She was one of the participants in a panel which I moderated at kCura’s Relativity Fest in Chicago recently. Our purpose at that panel was to compare and contrast the approaches taken in the US, in Ireland and in England and Wales. We looked not just at the use of technology like predictive coding, but also at the rules, the attitudes and the culture which surrounds the decision-making.
In this video, Karyn Harty talks first about the differing tests saying (I think rightly) that Ireland has the toughest test of all civil law jurisdictions as to whether discovery / disclosure is complete or not.
Despite the onerous test, Karyn Harty’s success in the Irish Bank Resolution case shows that courts can be persuaded by properly-articulated arguments and by expert evidence that predictive coding technology is appropriate, at least in some cases.

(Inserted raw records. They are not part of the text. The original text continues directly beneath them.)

First-principles data

r2SCAN, for the best-conducting or the mean polarisation run on Nb3B4 (#71) (remark: above a zero of ε1 at 1.99 eV that is too damped to count) finished: energy of the lowest plasmon for the best-conducting or the mean polarisation = 22.75 eV
r2SCAN+rVV10 run on AuPb3 (I-42m), (111) surface finished: surface energy = 0.6 J/m²
r2SCAN meta-GGA run on Sr3TiNb4O15(100) slab (#7) finished: surface energy = 1.1 J/m²
GGA-PBEsol run on Ho5Tl2Sb2 (#64), wavelength: 633, thickness: 10 finished: least plasma energy over polarisations = 1.59 eV, ratio of the second-greatest to the greatest of the three principal plasma energies = 0.94, reflectance at 633 nm = 41 %, plasmonic quality −ε1/ε2 at 633 nm = 0.00, lightness L* = 71, redness a* = 0.00
r2SCAN+rVV10 run on Sb2Te2S (#62) finished: energy of formation = -0.1 eV per atom
r2SCAN meta-GGA run on CuAl2AsSe2(001) slab (#119) finished: surface energy = 0.3 J/m²
HSE06 hybrid DFT run on Ca3AlAs3 (#62) finished: computed least direct gap = 1.32 eV, computed band gap with spin-orbit coupling = 1.23 eV
derived from AMSET without the carriers' screening of phonons (r2SCAN's bands fitted to HSE06's, with spin-orbit coupling), and from the phonons' Boltzmann equation (r2SCAN+rVV10) run on Cd4GeSe6 (#9) finished: peak figure of merit with holes at 600 K for the lattice scaled from 300 K = 0.444
r2SCAN, for the best-conducting or the mean polarisation run on TaGa2 (Cmmm) (remark: above a zero of ε1 at 1.04 eV that is too damped to count) finished: energy of the lowest plasmon for the best-conducting or the mean polarisation = 18.04 eV
HSE06+D3 run on CsSeH (R3m) finished: energy of formation = -0.8 eV per atom [experimental value: CsSeH (Pm-3m): formation enthalpy -36.7 kcal/mol (298 K)]
r2SCAN+rVV10 run on Li3AuO3 (P42/mnm) finished: bulk modulus = 85 GPa
r2SCAN+rVV10 run on Zr5Ge2Sb2 (#64) finished: density = 7.36 g/cm³, energy above competing phases = 10 meV/atom, cohesive energy = 5.77 eV/atom, states at Fermi level = 0.38 per eV per atom
r2SCAN meta-GGA run on Pr5Sn3 (I4/mcm) (remark: 4f moments left out; the magnetic order is undecided) finished: largest atomic moment = 0.33 μB, magnetisation = 0.15 T, size of the spin polarisation at Fermi level = 44 %, lead of parallel spins over the best other order = 16 meV per magnetic atom
r2SCAN meta-GGA run on Sr3Hf2O7 (#68) finished: computed band gap = 4.8 eV
a photodiode's simulation (drift-diffusion, with HSE06's gap and AMSET on r2SCAN's bands) run on GeO2 (#43) finished: bandwidth-efficiency product = 0.00 GHz
r2SCAN, Reuss's bound at 300 K run on CaFeOSe (Pnma) finished: Reuss bulk modulus at 300 K by r2SCAN = 62.4 GPa
r2SCAN+U run on spinel CoFe2O4 finished: energy of formation = -1.6 eV per atom [experimental value: formation enthalpy -1087.4 kJ/mol (298 K)]
isotropic Eliashberg theory in r2SCAN run on Zr2NiAs (P21/m) finished: superconducting temperature by isotropic Eliashberg theory = 0.1 K
HSEsol, of the electrons alone, at long wavelengths run on MgHgSe2 (#31) finished: birefringence = 0.095, refractive index = 2.523
DD-r2SCANH with spin-orbit coupling run on K2Cu2ThS4 (#12) finished: excess of the least direct gap over the band gap by DD-r2SCANH = 0.00 eV
r2SCAN meta-GGA run on Ba3Cu4Sb4 (#12) finished: net moment = 0.0 μB per atom
r2SCAN meta-GGA run on Sr3Pd2P3(130) slab (#63) finished: work function = 3.1 eV
r2SCAN meta-GGA run on PbLu2Se4(001) slab (#62) finished: surface energy = 0.5 J/m²
HSE06 hybrid DFT run on TlMn2Se4 (#10) finished: computed band gap = 0.0 eV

Karyn Harty also talks about the role of proportionality in deciding disclosure disputes. As she points out, proportionality is written into the rules in England and Wales. While this is true also of the US, there is “more subtle a focus” there, but there is still scope for a lawyer to say that any particular aspect of the discovery exercise is disproportionate.
There is, Karyn Harty says, less opportunity to run proportionality arguments in Ireland but it is nevertheless the right thing to do as long as you are very open about it. You may, she says, have to refer back to the court if you are planning to do anything which might be considered radical.